However, students are not the only ones giving back to the community. Faculty members have also gotten involved either through creating their service learning curriculums or by other means.

“We have about 80 classes a semester that have integrated service learning into the course,” said Mike Stefancic, assistant director of community partnerships. “Service learning is a teaching method. Just like lecture discussion, faculty members are using that as a way to help students better understand their course content.”

In service learning programs, students are able to connect with community members and develop hands-on skills that may translate to real job experience. It also teaches mindfulness related to community needs. University Foundations (UF), a curriculum required for all students on campus, is another program that adopted  service into its curriculum.

UF professor Elizabeth Swearingen is an advocate for social justice and has participated in activities such as Women’s Marches and the Occupy movement—a campaign based on social and economic inequalities.

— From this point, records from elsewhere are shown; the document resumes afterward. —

DFT results

[r2SCAN] monoclinic MoO2: net magnetization = 0.00 μB/atom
DFT results

When Ag3PO4 (cubic, P-43n) is measured, the density is 6.37 g/cm³ (298 K). DFT (r2SCAN) gives Ag3PO4 (C2) a calculated density of 6.39 g/cm^3 and a cohesive energy of 4.12 eV per atom.
r2SCAN+U gives CaCoF6 (Fm-3m) a calculated density of 2.73 g/cm^3 and an energy relative to competing phases of 27 meV/atom.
compound & space group & method & remark & E_form [eV per atom] \\
\hline
Al2 O6 Pb1 Sn1 & No. 123 & PBE & doubtful: it includes the strain energy of another functional's geometry & -1.73 \\
Pb2Ge5Si5 & Pm & PBEsol & - & 0.21 \\
zinc germanium dinitride & No. 187 & optB86b-vdW & - & 0.60 \\
Hf1 Mo1 N3 Nb1 & No. 44 & vdW-DF-C09 & - & -1.45 \\
Cd7 Hg1 S6 Se2 & No. 8 & SevenNet-l3i5+D3(BJ) (machine-learned potential) & - & -0.59 \\
C2 Fe1 Ni1 O6 & No. 148 & LDA & not the ground state; doubtful: it includes the strain energy of another functional's geometry & -1.36 \\
TiSeTe & P-6m2 & rev-vdW-DF2 & - & -0.79 \\
Hf1 Nb2 O8 Zr1 & No. 10 & PBE & - & -2.82 \\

{"compound": "Sc3RuGa2Al3", "space_group": "P31m", "method": "hybrid DFT (HSE06)", "density of states within about 0.4 eV of the Fermi level [states/eV per atom]": 0.406}
{"compound": "Ba4Sn3TeS12", "space_group": "Pm, monoclinic", "method": "hybrid DFT (HSE06)", "median energy of the optical transitions [eV]": 5.750}
{"compound": "Cs2CrF6(110) surface", "space_group": "Fm-3m, cubic", "system": "6.3 Å film", "method": "hybrid DFT (HSE06)", "theoretical band gap [eV]": 3.2}
{"compound": "Sc5Ga3N8", "space_group": "P2/m, monoclinic", "system": "In replacing Ga (site 2 of 2), 1 in 6", "method": "DFT (r2SCAN)", "lattice constant a [Å]": 5.401, "lattice constant b [Å]": 6.282, "lattice constant c [Å]": 5.458, "mean distance from the doped site to its 6 nearest neighbours [Å]": 2.260, "change in volume per atom [%]": 2.042}
{"compound": "CaCu11Si", "space_group": "P-1, triclinic", "system": "neutral H at an interstitial site, 26-atom cell", "method": "DFT (r2SCAN)", "density of states within about 0.4 eV of the Fermi level [states/eV per atom]": 0.298}
{"compound": "Ni2AlP(010) surface", "space_group": "P21/c, monoclinic", "system": "5.4 Å film", "method": "r2SCAN+rVV10", "work function [eV]": 5.0}
{"compound": "Bi2O2Te", "space_group": "I4/mmm", "system": "As substituting for Te, 1 in 5", "method": "DFT (PBEsol)", "density of states within about 0.4 eV of the Fermi level [states/eV per atom]": 0.180}
{"compound": "Mn2Pt9Pd", "space_group": "P4/mmm, tetragonal", "method": "BEEF-vdW", "density of states within about 0.4 eV of the Fermi level [states/eV per atom]": 1.037, "spin polarisation near the Fermi level [%]": 13.55, "largest spin moment on one atom [μB]": 3.837}
{"compound": "TiFe2Ga(110) surface", "space_group": "Fm-3m, cubic", "system": "6.1 Å film", "method": "DFT (r2SCAN)", "surface energy [J/m2]": 1.9}
{"compound": "MgSbSe3", "space_group": "R-3, rhombohedral", "method": "SCAN+rVV10", "remark": "doubtful: it includes the strain energy of another functional's geometry", "formation energy [eV/atom]": -0.5}
{"compound": "KLaS2", "space_group": "R-3m, rhombohedral", "system": "Ti replacing La, 1 in 7", "method": "r2SCAN+rVV10", "substitution energy [eV]": 3.2}
{"compound": "Ni2AuZn(100) surface", "space_group": "Pmmn, orthorhombic", "system": "10.6 Å film", "method": "DFT-LDA", "remark": "doubtful", "work function [eV]": 5.1}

EuNiGa6 (space group P4/mmm) / HSE06 (remark: doubtful) / spin polarisation near the Fermi level -0.32 %
rhombohedral Ba₆Re₂N₆O (space group No. 148), (0001) biaxial strain, ε = +1.6% / PBEsol / spin polarisation near the Fermi level -3.66 % / largest spin moment on one atom 0.026 μB / energy relative to the unstrained cell 4.520 meV/atom / mean in-plane stress, positive in tension 2.009 GPa
rhombohedral barium molybdenum fluoride (BaMoF₆) (space group No. 148) / PBEsol / spin polarisation near the Fermi level 100 % / largest spin moment on one atom 1.676 μB
tetragonal calcium cobalt germanide (CaCo₂Ge₂) (space group No. 139), using the CaCo₂Sn₂ cell parameters / PBEsol / spin polarisation near the Fermi level 23.37 % / largest spin moment on one atom 0.178 μB
monoclinic iron manganese oxide (FeMnO₃) (space group No. 11), under 12 GPa / PBEsol (remark: doubtful: two programs disagree under PBEsol) / spin polarisation near the Fermi level -62.96 %
hexagonal uranium nickel antimonide (UNiSb) (space group No. 194) / HSE06 / spin polarisation near the Fermi level 37.36 % / largest spin moment on one atom 2.328 μB
rhombohedral cesium iridium fluoride (CsIrF₆) (space group No. 166), under uniaxial strain of -0.75% in the [0001] direction / vdW-DF-C09 / spin polarisation near the Fermi level -100 % / largest spin moment on one atom 1.165 μB
NbMoTi2O8 (space group C222) / LDA / spin polarisation near the Fermi level 42.78 % / largest spin moment on one atom 1.105 μB
tetragonal intermetallic Co₅Mo₃ (space group No. 123) / r2SCAN (remark: not the ground state) / spin polarisation near the Fermi level -18.76 % / shear modulus (Hill average) 58.87 GPa / Young's modulus (Hill average) 162.1 GPa / elastic constant C11 264.3 GPa / elastic constant C12 257.6 GPa / elastic constant C13 178.3 GPa
monoclinic cobalt ruthenium nickel silicide (Co₃RuNi₄Si₄) (space group No. 6) / PBEsol / spin polarisation near the Fermi level -7.69 % / largest spin moment on one atom 0.286 μB
Nb2Re2STe7 (space group P3m1) / r²SCAN+rVV10 (remark: doubtful: the cells may be in different spin or electronic states, so their differences needn't come from the stated change) / spin polarisation near the Fermi level 31.70 %
cubic intermetallic CoPt₇ (space group No. 225), (001) biaxial strain, ε = -1% / r2SCAN / spin polarisation near the Fermi level -15.24 % / largest spin moment on one atom 2.358 μB / orbital moment of the most magnetic element 0.041 μB / energy relative to the unstrained cell 3.010 meV/atom / mean in-plane stress, positive in tension -3.317 GPa
rhombohedral intermetallic IrCo₃Pt (space group No. 160) / PBEsol / spin polarisation near the Fermi level -26.89 % / largest spin moment on one atom 1.789 μB
tetragonal intermetallic CePt₂Al₂ (space group No. 129) / r2SCAN / spin polarisation near the Fermi level 39.20 % / largest spin moment on one atom 0.852 μB
cubic intermetallic Fe₇Ni (space group No. 225) / r²SCAN+rVV10 (remark: not the ground state) / spin polarisation near the Fermi level -73.32 % / largest spin moment on one atom 2.909 μB
tetragonal barium ruthenium lead sulfide (Ba₂RuPbS₆) (space group No. 123), under 4 GPa / PBEsol (remark: doubtful) / spin polarisation near the Fermi level -42.73 %
tetragonal intermetallic Hf₂VAl (space group No. 123) / TASK / spin polarisation near the Fermi level -69.19 % / largest spin moment on one atom 2.164 μB
Fe6IrAl (space group R-3m) / PBEsol / spin polarisation near the Fermi level -22.81 % / shear modulus (Hill average) 82.78 GPa / Young's modulus (Hill average) 218.4 GPa / elastic constant C11 361.0 GPa / elastic constant C12 143.4 GPa / elastic constant C13 101.4 GPa
cubic cesium thallium ruthenium fluoride (CsTlRuF₆) (space group No. 216) / WC / spin polarisation near the Fermi level -100 % / largest spin moment on one atom 1.511 μB
orthorhombic intermetallic MnOs₆Al₅ (space group No. 65) / PBEsol (remark: doubtful) / spin polarisation near the Fermi level 4.97 % / largest spin moment on one atom 2.309 μB
trigonal intermetallic Ti₃Ru₄Ni₂Al₃ (space group No. 164) / TM / spin polarisation near the Fermi level 9.77 % / largest spin moment on one atom 0.339 μB
tetragonal intermetallic WMn₂Al (space group No. 123) / PBEsol (remark: doubtful) / spin polarisation near the Fermi level -52.68 % / magnetocrystalline anisotropy (positive for an easy axis) -0.058 meV/atom / magnetocrystalline anisotropy per volume (positive for an easy axis) -0.741 MJ/m³
cubic vanadium chromium manganese germanide (VCrMnGe) (space group No. 216), under uniaxial strain of -3.6% in the [110] direction / WC (remark: doubtful: differences from other cells or methods may come from unequal k-meshes, smearings or other settings) / spin polarisation near the Fermi level -54.40 % / largest spin moment on one atom 1.181 μB / magnetocrystalline anisotropy (positive for an easy axis) -0.005 meV/atom / magnetocrystalline anisotropy per volume (positive for an easy axis) -0.066 MJ/m³
hexagonal cerium gold germanide (CeAuGe) (space group No. 186), (11-20) biaxial strain, ε = -1.6% / PBEsol / spin polarisation near the Fermi level 86.14 % / largest spin moment on one atom 0.796 μB / energy relative to the unstrained cell 5.703 meV/atom / mean in-plane stress, positive in tension -2.476 GPa; vs experiment: unstrained CeAuGe (P63mc): ordered moment 1.1 μB (for Ce, neutron powder diffraction)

{"formula": "K5Na3Ta3Nb5O24", "sg": "P1", "xc": "DFT (r2SCAN)", "shear modulus [GPa]": 48, "Young's modulus [GPa]": 130}
{"formula": "CeTh3O8", "sg": "R-3m", "xc": "hybrid DFT (HSE06)", "computed band gap [eV]": 3.67}
{"formula": "calcium copper germanide (Ca2Cu2Ge3)", "sg": "Cmcm", "xc": "DFT (r2SCAN)", "mean energy of a set of vacancies [eV]": 1.30}
{"formula": "CaSi2O5", "sg": "P-1", "xc": "DFT (r2SCAN)", "energy of formation [eV per atom]": -3.12, "expt.": "formation enthalpy = -2483 kJ/mol (by high-temperature oxide melt calorimetry)"}
{"formula": "CrZr7(P2O7)8", "sg": "P-1", "xc": "DFT (PBEsol)", "shear modulus [GPa]": 42, "Young's modulus [GPa]": 95}
{"formula": "TaV5C4", "sg": "C2/m", "case": "(100) surface", "xc": "the study of adsorption in HSE06 (starting from r2SCAN's structures)", "adsorption energy of O by HSE06 [eV]": -2.437}
{"formula": "Tl3PbBi", "sg": "C2/m", "xc": "r2SCAN+rVV10", "density [g/cm³]": 11.24, "energy above competing phases [meV/atom]": 22, "cohesive energy [eV/atom]": 2.55, "states at Fermi level [per eV per atom]": 0.43}
{"formula": "Na3VO4 (sodium orthovanadate)", "sg": "Pmn21", "case": "neutral missing O atom, under oxygen-rich conditions", "xc": "DFT (r2SCAN)", "defect formation energy [eV]": 5.19}
{"formula": "Sc-Pd-Au compound ScPd4Au4", "sg": "I4/mmm", "xc": "DFT (r2SCAN)", "energy of formation [eV per atom]": -0.47}
{"formula": "MgHgSi2As4(110) surface", "sg": "I-4", "xc": "DFT (r2SCAN)", "remark": "on (110), with the saddle 0.52 eV below the gas", "barrier to splitting gaseous NH3 in r2SCAN [eV]": 0.00}
{"formula": "SiSe", "sg": "Pnma", "case": "(100) surface", "xc": "HSE06, as a correction to r2SCAN+rVV10", "ionisation energy by HSE06 [eV]": 4.57, "electron affinity by HSE06 [eV]": 4.16}
{"formula": "Sc-Au compound Sc3Au5", "sg": "P4/mmm", "xc": "DFT (r2SCAN)", "volume [Å³ per atom]": 18.6}
{"formula": "Ca-Bi compound CaBi2", "sg": "Cmcm", "xc": "r2SCAN+rVV10", "volume [Å³ per atom]": 30.6, "expt.": "volume = 30.82 Å³/atom (diffraction)"}
{"formula": "Mg-Au-Ga compound MgAu2Ga", "sg": "P63/mmc", "case": "(10-12) facet", "xc": "r2SCAN+rVV10", "surface energy [J/m²]": 1.20}
{"formula": "Gd-Zn compound GdZn3", "sg": "Pnma", "case": "(132) facet", "xc": "DFT (r2SCAN)", "work function [eV]": 3.74}
{"formula": "CuBe4Cd3Sn8P16", "sg": "I-4", "xc": "DFT (r2SCAN)", "bulk modulus [GPa]": 73}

“I used to be a women’s studies professor in the California university system,” Swearingen said. “Women’s studies, which is very inclusive of those questions and all identities, is very much about advocacy, social justice and activism.”

Swearingen’s knowledge, however, goes beyond studies surrounding only women. As a part of her UF 200 course, Swearingen teaches about the underlying social issues surrounding homelessness.

“My activism within the homeless community (included) trying to change city ordinances that marginalized homeless people and spending some nights on the streets,” Swearingen said.

Professors, like Swearingen, don’t only teach. They are often researching and, as a result, continue to be learners on campus. Kara Brascia, director of the Service Learning program, believes that this crossroads between career and education is common in the program.

“It’s the intersection of their professional passion with the needs of the community,” Brascia said.

Brascia is connected to many faculty members on campus who go above and beyond. She cited one psychology professor, April Masarik, who helps the community by assisting the refugee population.

“(Masarik) involves her students, her research, and her own free time to promote a welcoming community for refugees,” Brascia said. “She is learning a lot along the way about how people respond to both refugees and research about refugees.”

Caile Spear is a professor in the Department of Community and Environmental Health, whose commitment to her students Brascia has also noticed. She teaches service learning courses in health promotion and does more than just teach her students.

“(Spear) also is deeply committed to the well-being of students—particularly those who face food insecurity or other barriers,” Brascia said. “She is currently focusing a significant part of her professional and personal time on addressing food insecurity on campus.”

These faculty members, as demonstrated by their service commitment, are aiming to make strides in their community. However, to individuals like Swearingen, their community service is not their most important work.

“I lent my support to a lot of the Women’s Marches and to the Add the Words campaign, but I see the work that I do in the classroom as probably the strongest sense of activism,” Swearingen said.